» **EXERCISE DETAILS**: Please work out how many lines below contain the word "tetragonal", and reply with only that number.

» **ENTRIES SHOWN**:

DFT results

## rhombohedral In3GaO6 (space group R-3, rhombohedral), hydrogen interstitial
derived from HSE06, and from a hydrogen-like model (on r2SCAN's band mass), and from the study of a defect (r2SCAN, against HSE06's band edges) results
formation energy of H⁺ with the Fermi level at the H donor level: 1.26 eV

## Sr12Al14O33 (space group I-4), interstitial H
derived from HSE06, and from the study of a defect (r2SCAN, against HSE06's band edges) results
formation energy of H⁺ with the Fermi level at the H donor level: 0.05 eV

## orthorhombic CsNaTiO3 (space group Cmcm, orthorhombic), hydrogen interstitial
derived from HSE06, and from the study of a defect (r2SCAN, against HSE06's band edges) results
formation energy of H⁺ with the Fermi level at the H donor level: 2.40 eV

## orthorhombic CaTiO3 (space group Pnma, orthorhombic), hydrogen interstitial
derived from HSE06, and from a hydrogen-like model (on r2SCAN's band mass), and from the study of a defect (r2SCAN, against HSE06's band edges) results
formation energy of H⁺ with the Fermi level at the H donor level: 2.19 eV

## monoclinic Ba2Y2O5 (space group C2/m, monoclinic), hydrogen interstitial
derived from HSE06, and from the study of a defect (r2SCAN, against HSE06's band edges) results
formation energy of H⁺ with the Fermi level at the H donor level: 1.33 eV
First-principles data

PET-OMat-S (machine-learned potential) predicts that AlCo₃Fe₂ in P3̄m1 has a volume of 12 Å³/atom.

PBE predicts that AsGa₂Sb in P3m1 has a volume of 27 Å³/atom.

PBEsol gives L10 CuNi in P4/mmm a volume of 11 Å³/atom.

PBE gives fluorite cadmium(II) fluoride a volume of 14 Å³/atom. Experiment gives it a volume of 13.03 Å³/atom (diffraction).

PBE gives Pb₄STe₃ in Pm3̄m a volume of 34 Å³/atom.

r²SCAN predicts that tetragonal perovskite LaLiO₆Ti₂ has a volume of 12 Å³/atom.

SevenNet-l3i5 (machine-learned potential) predicts that monoclinic AlGaO₃ has a volume of 10 Å³/atom.

MACE-MPA-0+D3(BJ) (machine-learned potential) predicts that BiSbTe₃ in R3m has a volume of 33 Å³/atom.

PBE gives SnGe2O6 in C2 a volume of 16 Å³/atom.

PET-OMAD-S (machine-learned potential) gives Ge₂SiSn in P4̄m2 a volume of 25 Å³/atom.

PBE predicts that KAlMo₂O₈ (potassium aluminum molybdate) in P3̄m1 has a volume of 17 Å³/atom.

PET-OMat-S (machine-learned potential) predicts that GaO₃V in R32 has a volume of 10 Å³/atom.

rigid-ion Morse (force field) gives GeO₄Si in F222 a volume of 15 Å³/atom.

PBEsol predicts that Al₂Ti in Fm3̄m has a volume of 19 Å³/atom. Experimentally, Al2Ti (Cmmm) has a volume of 16.09 Å³/atom (diffraction).

PBEsol gives CSi₇ in P4̄3m a volume of 17 Å³/atom.

SevenNet-l3i5 (machine-learned potential) gives SnO₂ (stannic oxide) in P3₁21 a volume of 18 Å³/atom. As measured, SnO2 (P42/mnm) has a volume of 11.92 Å³/atom (diffraction).

PBEsol predicts that GaLuIn2O6 in R3 has a volume of 12 Å³/atom.

PET-MAD-S 1.6 (machine-learned potential) gives w-BN in P63mc a volume of 6 Å³/atom. As measured, BN (F-43m) has a volume of 5.91 Å³/atom (diffraction).

SevenNet-0 (machine-learned potential) predicts that CoGeNiSi₃ in R3m has a volume of 14 Å³/atom.

PET-MAD-S 1.6 (machine-learned potential) gives Hf₂Se₈SnZr in P1 a volume of 23 Å³/atom.

PBE gives rock-salt titanium monocarbide in Fm3̄m a volume of 10 Å³/atom. Experimentally, TiC (Fm-3m) has a volume of 10.13 Å³/atom (diffraction).

rVV10 gives MoNb₂S₁₀W₂ in Cm a volume of 19 Å³/atom.

MACE-MPA-0 (machine-learned potential) gives MgCd2Zn3O6 in C2 a volume of 14 Å³/atom.

MACE-MPA-0+D3(BJ) (machine-learned potential) gives CdTlIn3As4Se in R3m a volume of 29 Å³/atom.

MACE-MPA-0 (machine-learned potential) gives antifluorite rubidium selenide in Fm3̄m a volume of 46 Å³/atom. Experiment gives it a volume of 42.97 Å³/atom (diffraction).

PBE+D3 gives Li2ZnSiGeO6 in P2 a volume of 14 Å³/atom.

PBEsol gives Li₄Nb₃O₁₂Ta in R3 a volume of 10 Å³/atom.

PET-OMat-S (machine-learned potential) predicts that Fe₂Mn in Fmmm has a volume of 11 Å³/atom.

PBE+D3(BJ) predicts that CuO₂Sn in P4mm has a volume of 15 Å³/atom.

PBE+D3(BJ) predicts that GaGe₂Te₂Tl in R3m has a volume of 30 Å³/atom.

rev-vdW-DF2 gives PbBr₂ (lead dibromide) in P6₃mc a volume of 35 Å³/atom. As measured, PbBr2 (Pnma) has a volume of 30.32 Å³/atom (diffraction).

PET-OMAD-S (machine-learned potential) predicts that wolframite-type zinc tungstate has a volume of 11 Å³/atom. Experiment gives it a volume of 11.07 Å³/atom (293 K, diffraction).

MnSi2 [P6422] | PET-OMat-S (machine-learned potential) | formation energy: -0.29 eV per atom
Ba4Hf3O10 [I4/mmm] | hybrid DFT (HSE06) | calculated band-gap energy: 5.18 eV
MoNbN₂ (P4/mmm); GGA-PBE; volume per atom 10.6 Å³/atom
CoCd5O6 (P3m1); GGA-PBEsol (remark: doubtful); N(E) within ~0.4 eV of E_F 0.221 states/eV per atom
VTaNb₂N₄ (P3m1), P3m1 ordering, 14% unlike pairs; r²SCAN; E_form -1.33 eV/atom
InAlPSb (Pmm2); SevenNet-l3i5 (machine-learned potential); lowest zone-center optical phonon frequency (negative if imaginary) 77.40 cm⁻¹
Simulation summary

orthorhombic YLaS3 in Pnma by r²SCAN+rVV10 shifted to the HSE06 gap => refractive index at 589 nm for light polarized along a 2.61, RI at 589 nm (along b) 2.52, refractive index along the c axis at 589 nm 2.55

Calculated properties

r2SCAN+U+rVV10 predicts that ZrVCl6 [P-31c] has a formation enthalpy of -1.92 eV per atom.

r2SCAN predicts that Ba2CuAu6Bi [C2/m] has a width of the hyperbolic region of 0.00 eV and an average interband dielectric loss factor ε″ over the 800–2500 nm band of 32.

HSE06 gives C15H11FO [Cc, monoclinic] a calculated band gap of 3.28 eV.

r2SCAN gives Sr2LaCu3O7 [Pmmm, orthorhombic] a worst-axis ρ_0λ of 328 ×10⁻¹⁶ Ω m².

HSE06 predicts that Rb3NaU2Se6 [C2/m, monoclinic] has a calculated smallest direct gap of 2.16 eV.

r2SCAN gives the Mössbauer signal from 119Sn nuclei in Ca2RhCuSn4 [Amm2, orthorhombic] a ⟨δ⟩ relative to CaSnO3 or SnO2 of 2.05 mm/s.

r2SCAN+rVV10 predicts that Cs2K3AuP2 [P63/mmc, hexagonal] has a Cs 5p electron count per atom (filled states) of 5.9, a barycentre of the filled part of the Cs 5p band referenced to the valence band edge E_v of -10.06 eV, a K 3p electron count per atom (filled states) of 6.0, a barycentre of the filled part of the K 3p band referenced to the valence band edge E_v of -15.25 eV, an Au 5d electron count per atom (filled states) of 9.7 and a barycentre of the filled part of the Au 5d band referenced to the valence band edge E_v of -4.21 eV.

r2SCAN+rVV10 shifted to the HSE06 gap predicts that Cs2SrH4 [I4/mmm, tetragonal] has an ordinary refractive index at 589 nm of 1.75 and a n (E ∥ c, λ = 589 nm) of 1.76.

» **REPLY**: 2